• **Assignment**: According to the forum post on estimating TC with the numerai meta model data, what does the TC metric show?

• **Given passage**:
----

How to estimate TC with the numerai meta model data


TC is a metric that shows, how much your model improves the meta model.
That means that ensembling the predictions of my model with the metamodel should improve the meta model metrics like corr and sharpe. The fund also picks trades from the stocks, where the metamodel has the most confidence (top/bottom 200).

With that in mind, we can estimate the (past) TC of a model with the following script:

validation[‘my_prediction’] = my_model.predict(validation[features])

mm = pd.read_parquet(‘v4.1_meta_model.parquet’)
validation= validation.join(mm[‘numerai_meta_model’])

validation.loc[:, “mm_ensemble”] = validation[[‘era’, ‘my_prediction’, ‘numerai_meta_model’]].dropna().groupby(‘era’).rank(pct=True).mean(axis=1)

----

• **Supplied entries**:
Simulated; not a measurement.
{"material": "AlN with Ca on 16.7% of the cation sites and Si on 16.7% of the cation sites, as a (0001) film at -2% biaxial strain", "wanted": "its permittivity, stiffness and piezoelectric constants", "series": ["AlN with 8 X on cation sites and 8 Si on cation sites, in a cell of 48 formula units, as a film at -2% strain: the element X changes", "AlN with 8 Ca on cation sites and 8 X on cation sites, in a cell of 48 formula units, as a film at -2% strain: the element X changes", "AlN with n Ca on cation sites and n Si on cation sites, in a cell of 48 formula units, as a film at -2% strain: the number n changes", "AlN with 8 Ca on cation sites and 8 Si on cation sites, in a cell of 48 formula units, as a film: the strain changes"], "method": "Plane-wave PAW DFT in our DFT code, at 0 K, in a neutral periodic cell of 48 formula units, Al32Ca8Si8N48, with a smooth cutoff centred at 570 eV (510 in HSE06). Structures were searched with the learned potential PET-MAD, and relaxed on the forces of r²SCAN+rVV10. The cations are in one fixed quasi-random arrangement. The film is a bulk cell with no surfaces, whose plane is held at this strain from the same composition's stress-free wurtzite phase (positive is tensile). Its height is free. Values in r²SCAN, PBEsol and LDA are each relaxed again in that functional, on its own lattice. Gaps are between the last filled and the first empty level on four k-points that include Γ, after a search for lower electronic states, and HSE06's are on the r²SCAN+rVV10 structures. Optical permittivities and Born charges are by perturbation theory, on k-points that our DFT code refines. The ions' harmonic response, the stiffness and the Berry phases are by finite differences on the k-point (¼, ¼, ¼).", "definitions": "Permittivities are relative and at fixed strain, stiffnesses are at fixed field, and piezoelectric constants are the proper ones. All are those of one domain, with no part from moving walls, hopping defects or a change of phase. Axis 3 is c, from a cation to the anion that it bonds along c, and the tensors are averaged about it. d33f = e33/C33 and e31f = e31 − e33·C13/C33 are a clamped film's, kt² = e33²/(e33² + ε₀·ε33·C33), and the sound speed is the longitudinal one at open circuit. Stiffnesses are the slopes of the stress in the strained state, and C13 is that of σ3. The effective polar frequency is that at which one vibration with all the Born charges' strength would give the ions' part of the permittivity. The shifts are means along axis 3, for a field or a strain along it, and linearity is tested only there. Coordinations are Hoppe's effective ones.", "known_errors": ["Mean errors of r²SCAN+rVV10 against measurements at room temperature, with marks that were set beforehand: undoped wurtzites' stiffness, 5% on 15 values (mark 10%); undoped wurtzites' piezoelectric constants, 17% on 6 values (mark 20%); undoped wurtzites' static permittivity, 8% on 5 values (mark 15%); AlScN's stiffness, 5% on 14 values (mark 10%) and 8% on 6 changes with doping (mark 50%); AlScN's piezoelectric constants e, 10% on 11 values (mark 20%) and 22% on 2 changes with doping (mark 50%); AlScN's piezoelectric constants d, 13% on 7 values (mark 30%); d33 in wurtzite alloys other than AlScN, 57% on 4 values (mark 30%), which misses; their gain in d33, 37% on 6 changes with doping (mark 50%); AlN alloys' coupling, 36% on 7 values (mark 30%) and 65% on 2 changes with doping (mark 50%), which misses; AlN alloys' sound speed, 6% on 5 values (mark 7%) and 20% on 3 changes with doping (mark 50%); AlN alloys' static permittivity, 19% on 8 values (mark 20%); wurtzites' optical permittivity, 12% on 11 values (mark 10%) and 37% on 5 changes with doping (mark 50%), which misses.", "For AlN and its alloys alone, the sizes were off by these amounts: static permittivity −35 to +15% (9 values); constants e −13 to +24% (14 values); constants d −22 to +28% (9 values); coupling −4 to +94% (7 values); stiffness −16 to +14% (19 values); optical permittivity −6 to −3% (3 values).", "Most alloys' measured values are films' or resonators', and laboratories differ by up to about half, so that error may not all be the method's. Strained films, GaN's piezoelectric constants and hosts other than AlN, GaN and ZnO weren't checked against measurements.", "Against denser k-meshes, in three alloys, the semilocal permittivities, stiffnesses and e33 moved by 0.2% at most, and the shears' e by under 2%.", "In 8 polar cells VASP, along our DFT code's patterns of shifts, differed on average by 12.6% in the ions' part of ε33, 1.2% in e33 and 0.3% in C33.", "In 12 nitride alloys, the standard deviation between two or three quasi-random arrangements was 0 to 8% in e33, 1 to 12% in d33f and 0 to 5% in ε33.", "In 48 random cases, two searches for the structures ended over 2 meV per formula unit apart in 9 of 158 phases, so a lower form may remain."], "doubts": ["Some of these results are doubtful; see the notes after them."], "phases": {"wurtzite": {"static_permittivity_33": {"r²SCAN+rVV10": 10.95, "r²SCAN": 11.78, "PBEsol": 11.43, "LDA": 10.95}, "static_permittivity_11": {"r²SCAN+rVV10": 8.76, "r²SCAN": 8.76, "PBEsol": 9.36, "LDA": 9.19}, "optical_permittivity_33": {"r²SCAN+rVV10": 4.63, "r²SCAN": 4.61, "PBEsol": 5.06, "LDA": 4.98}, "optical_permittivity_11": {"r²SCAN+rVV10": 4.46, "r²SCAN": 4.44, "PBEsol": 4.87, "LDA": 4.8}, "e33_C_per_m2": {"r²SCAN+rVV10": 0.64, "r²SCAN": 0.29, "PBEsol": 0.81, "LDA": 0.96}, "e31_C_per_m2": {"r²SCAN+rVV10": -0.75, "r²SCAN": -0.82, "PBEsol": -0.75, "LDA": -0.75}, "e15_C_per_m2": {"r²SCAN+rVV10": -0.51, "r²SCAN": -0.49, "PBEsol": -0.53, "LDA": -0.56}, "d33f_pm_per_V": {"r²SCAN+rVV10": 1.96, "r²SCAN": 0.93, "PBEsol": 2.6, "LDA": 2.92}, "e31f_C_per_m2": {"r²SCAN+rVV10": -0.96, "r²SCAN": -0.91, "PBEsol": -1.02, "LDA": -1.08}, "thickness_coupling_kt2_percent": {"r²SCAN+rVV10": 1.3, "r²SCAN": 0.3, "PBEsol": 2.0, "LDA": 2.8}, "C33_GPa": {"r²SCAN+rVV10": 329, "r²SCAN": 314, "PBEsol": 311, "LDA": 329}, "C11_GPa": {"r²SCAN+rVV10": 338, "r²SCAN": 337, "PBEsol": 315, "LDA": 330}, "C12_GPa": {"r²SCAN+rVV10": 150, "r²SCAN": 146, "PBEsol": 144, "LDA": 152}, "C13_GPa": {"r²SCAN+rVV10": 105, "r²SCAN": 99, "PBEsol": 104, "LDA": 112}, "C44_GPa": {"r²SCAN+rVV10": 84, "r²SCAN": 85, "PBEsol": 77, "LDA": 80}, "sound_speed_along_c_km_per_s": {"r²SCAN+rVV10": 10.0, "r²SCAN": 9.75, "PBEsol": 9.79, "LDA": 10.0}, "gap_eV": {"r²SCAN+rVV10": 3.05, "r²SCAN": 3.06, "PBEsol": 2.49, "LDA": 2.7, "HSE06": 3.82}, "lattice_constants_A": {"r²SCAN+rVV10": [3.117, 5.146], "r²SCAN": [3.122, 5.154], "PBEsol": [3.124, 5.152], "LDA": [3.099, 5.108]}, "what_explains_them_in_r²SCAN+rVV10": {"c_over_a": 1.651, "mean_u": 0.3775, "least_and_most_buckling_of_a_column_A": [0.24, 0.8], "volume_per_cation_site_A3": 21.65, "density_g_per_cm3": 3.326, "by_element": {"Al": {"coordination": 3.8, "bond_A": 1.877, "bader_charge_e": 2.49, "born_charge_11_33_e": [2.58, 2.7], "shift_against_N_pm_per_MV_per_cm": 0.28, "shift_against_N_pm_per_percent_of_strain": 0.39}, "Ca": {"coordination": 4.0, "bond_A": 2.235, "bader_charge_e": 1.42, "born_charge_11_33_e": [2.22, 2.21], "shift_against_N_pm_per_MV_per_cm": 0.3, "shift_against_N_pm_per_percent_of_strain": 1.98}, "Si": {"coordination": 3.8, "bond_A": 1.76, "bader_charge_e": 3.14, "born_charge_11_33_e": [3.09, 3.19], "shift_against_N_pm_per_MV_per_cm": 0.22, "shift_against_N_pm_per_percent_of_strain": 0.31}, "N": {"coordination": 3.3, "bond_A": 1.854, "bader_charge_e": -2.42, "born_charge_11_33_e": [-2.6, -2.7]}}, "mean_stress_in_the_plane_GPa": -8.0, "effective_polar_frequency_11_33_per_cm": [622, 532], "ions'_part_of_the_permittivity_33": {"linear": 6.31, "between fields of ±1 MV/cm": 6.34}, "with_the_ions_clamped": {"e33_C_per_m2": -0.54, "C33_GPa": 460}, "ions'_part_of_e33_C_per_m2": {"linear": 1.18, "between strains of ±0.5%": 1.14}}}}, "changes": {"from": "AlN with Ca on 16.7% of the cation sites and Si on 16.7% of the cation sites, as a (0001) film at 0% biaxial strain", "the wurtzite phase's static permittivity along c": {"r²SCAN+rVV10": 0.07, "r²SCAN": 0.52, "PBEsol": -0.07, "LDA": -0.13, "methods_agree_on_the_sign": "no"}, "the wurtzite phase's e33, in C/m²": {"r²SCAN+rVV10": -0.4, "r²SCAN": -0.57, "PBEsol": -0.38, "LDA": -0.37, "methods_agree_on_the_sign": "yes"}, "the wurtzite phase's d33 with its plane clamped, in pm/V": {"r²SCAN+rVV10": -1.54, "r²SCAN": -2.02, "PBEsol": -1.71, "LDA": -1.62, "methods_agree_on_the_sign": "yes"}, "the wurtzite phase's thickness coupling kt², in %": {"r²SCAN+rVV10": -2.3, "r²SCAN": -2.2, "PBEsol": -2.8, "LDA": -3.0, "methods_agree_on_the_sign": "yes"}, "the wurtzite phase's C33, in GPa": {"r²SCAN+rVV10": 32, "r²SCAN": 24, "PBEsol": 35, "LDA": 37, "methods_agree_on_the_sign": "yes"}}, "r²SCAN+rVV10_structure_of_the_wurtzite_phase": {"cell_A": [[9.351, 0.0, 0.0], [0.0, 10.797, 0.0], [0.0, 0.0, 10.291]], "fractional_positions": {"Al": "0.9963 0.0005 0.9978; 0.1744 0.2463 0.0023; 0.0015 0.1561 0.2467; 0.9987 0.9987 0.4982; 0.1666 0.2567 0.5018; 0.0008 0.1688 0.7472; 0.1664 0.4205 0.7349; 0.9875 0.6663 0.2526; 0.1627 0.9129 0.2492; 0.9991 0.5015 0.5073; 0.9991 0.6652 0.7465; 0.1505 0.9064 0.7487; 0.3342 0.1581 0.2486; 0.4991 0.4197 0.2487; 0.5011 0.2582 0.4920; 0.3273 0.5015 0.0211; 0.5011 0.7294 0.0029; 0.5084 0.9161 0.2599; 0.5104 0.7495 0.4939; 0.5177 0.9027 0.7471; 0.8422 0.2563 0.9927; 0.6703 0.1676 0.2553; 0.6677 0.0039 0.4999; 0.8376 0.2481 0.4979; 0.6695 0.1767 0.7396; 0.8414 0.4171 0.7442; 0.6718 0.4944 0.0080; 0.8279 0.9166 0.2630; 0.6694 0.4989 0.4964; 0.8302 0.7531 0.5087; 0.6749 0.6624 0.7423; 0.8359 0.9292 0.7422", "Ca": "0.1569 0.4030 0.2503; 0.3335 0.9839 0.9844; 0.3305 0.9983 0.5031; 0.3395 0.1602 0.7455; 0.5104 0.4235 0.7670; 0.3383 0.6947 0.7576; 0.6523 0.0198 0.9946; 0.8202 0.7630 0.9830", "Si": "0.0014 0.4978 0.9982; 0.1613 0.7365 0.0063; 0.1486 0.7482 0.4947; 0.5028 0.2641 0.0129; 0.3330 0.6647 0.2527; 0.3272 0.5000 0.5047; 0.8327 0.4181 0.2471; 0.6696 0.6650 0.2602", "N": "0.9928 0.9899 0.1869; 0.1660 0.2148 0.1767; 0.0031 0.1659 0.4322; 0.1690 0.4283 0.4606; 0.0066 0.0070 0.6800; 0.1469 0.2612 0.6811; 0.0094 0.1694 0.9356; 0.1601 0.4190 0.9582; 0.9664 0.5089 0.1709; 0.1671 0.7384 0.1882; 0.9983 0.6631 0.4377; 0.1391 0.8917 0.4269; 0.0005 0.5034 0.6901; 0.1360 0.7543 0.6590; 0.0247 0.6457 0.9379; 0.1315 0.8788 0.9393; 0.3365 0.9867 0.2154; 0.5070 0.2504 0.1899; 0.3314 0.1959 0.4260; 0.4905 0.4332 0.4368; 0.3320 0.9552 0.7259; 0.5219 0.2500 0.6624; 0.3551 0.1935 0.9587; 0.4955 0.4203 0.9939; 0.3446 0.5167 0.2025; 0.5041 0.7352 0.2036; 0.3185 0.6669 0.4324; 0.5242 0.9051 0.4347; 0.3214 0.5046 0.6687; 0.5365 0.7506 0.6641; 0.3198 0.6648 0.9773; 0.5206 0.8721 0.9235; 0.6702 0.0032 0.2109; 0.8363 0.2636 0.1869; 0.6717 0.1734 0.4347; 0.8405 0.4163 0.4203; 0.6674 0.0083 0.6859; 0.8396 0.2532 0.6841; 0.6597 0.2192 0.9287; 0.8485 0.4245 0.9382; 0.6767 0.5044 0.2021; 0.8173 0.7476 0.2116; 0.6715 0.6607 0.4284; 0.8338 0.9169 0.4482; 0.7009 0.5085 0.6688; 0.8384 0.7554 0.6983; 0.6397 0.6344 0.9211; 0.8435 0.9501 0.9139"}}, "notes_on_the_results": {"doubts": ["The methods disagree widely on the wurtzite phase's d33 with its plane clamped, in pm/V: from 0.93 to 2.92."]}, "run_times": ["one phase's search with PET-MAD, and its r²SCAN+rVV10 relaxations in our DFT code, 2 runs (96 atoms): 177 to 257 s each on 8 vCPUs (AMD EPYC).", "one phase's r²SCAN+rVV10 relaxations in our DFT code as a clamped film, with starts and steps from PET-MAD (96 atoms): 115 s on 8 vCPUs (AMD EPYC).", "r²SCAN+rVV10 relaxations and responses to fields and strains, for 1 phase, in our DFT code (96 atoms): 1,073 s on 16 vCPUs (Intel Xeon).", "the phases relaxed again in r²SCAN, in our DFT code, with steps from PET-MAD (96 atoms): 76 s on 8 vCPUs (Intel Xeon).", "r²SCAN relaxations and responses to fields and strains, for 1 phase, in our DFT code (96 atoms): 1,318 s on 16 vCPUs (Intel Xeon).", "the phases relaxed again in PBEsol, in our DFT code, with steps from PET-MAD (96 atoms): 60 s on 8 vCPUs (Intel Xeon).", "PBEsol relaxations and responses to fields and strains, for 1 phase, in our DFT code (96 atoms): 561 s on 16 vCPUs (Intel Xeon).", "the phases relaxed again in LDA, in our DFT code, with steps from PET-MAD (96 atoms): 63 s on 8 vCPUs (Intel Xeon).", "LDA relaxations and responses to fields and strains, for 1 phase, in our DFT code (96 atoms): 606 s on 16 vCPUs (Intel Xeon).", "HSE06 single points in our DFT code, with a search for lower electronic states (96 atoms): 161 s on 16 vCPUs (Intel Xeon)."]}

----

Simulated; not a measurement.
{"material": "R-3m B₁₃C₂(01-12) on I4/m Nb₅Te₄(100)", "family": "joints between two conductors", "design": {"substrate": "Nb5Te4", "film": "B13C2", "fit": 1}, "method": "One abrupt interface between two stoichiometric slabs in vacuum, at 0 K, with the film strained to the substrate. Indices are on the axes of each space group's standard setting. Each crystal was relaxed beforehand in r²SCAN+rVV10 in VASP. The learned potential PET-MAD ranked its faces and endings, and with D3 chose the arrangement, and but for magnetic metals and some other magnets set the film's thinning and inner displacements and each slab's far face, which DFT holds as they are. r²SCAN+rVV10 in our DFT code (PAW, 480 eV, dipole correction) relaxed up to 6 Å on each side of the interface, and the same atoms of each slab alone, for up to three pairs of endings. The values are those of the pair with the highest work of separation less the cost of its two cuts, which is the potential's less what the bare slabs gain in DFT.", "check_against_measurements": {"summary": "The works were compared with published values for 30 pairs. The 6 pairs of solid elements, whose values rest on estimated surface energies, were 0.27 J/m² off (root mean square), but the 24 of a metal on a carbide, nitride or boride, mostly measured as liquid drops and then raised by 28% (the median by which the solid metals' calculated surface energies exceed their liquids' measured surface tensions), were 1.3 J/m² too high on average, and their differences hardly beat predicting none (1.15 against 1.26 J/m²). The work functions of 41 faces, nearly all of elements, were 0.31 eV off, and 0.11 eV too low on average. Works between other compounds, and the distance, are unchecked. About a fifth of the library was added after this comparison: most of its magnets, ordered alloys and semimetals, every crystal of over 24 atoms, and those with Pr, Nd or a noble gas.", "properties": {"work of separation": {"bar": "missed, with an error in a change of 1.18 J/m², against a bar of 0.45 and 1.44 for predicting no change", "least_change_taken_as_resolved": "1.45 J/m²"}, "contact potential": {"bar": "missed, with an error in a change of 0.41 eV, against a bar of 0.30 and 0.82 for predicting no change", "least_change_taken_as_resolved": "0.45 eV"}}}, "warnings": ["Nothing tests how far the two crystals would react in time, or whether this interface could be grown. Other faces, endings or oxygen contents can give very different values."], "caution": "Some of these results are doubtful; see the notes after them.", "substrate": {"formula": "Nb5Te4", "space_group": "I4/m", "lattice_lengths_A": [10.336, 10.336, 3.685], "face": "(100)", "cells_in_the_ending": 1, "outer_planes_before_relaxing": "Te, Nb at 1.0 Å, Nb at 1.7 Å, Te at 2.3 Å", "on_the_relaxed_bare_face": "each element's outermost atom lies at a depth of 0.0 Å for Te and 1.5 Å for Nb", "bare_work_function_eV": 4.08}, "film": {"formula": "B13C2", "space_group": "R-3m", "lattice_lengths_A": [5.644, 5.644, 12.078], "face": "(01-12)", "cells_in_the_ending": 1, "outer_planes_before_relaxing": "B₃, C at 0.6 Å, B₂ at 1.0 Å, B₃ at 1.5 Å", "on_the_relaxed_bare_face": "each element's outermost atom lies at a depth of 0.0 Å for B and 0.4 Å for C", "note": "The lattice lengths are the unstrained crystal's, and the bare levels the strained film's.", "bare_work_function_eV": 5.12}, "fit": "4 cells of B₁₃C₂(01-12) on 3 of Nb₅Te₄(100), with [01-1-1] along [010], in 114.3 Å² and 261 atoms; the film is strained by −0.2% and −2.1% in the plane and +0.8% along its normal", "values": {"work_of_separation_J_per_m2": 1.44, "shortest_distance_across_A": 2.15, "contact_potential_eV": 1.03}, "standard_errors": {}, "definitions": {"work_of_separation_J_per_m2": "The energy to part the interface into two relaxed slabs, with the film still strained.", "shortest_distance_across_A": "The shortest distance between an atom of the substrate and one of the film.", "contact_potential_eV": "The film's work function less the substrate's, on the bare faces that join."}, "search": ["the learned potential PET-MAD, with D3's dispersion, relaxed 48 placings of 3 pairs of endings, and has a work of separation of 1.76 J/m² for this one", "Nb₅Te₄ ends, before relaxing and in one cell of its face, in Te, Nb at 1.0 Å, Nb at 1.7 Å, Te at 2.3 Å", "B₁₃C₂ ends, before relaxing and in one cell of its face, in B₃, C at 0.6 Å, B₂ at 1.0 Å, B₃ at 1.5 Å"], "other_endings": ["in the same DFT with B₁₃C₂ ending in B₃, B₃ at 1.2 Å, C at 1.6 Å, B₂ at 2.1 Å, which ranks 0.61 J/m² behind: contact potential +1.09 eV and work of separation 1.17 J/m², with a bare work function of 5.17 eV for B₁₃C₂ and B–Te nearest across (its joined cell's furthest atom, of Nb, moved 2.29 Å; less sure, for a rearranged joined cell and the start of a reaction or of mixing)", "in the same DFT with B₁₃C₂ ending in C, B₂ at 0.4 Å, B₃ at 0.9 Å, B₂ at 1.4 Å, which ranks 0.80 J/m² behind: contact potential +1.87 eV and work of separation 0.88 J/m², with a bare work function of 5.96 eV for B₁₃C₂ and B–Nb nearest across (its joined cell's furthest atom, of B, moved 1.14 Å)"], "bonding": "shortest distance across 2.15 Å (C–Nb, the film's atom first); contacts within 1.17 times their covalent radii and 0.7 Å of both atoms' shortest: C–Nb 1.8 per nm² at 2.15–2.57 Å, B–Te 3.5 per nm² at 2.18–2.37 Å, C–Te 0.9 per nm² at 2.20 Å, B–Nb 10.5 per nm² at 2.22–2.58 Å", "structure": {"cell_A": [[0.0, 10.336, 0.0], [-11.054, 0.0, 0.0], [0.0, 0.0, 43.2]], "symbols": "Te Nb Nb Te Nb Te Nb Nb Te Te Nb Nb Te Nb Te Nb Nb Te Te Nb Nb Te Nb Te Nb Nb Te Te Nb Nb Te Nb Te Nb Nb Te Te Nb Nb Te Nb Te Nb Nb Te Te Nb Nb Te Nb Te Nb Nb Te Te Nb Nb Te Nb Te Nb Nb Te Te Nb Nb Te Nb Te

----

• **Solved problem**: How much your model improves the meta model.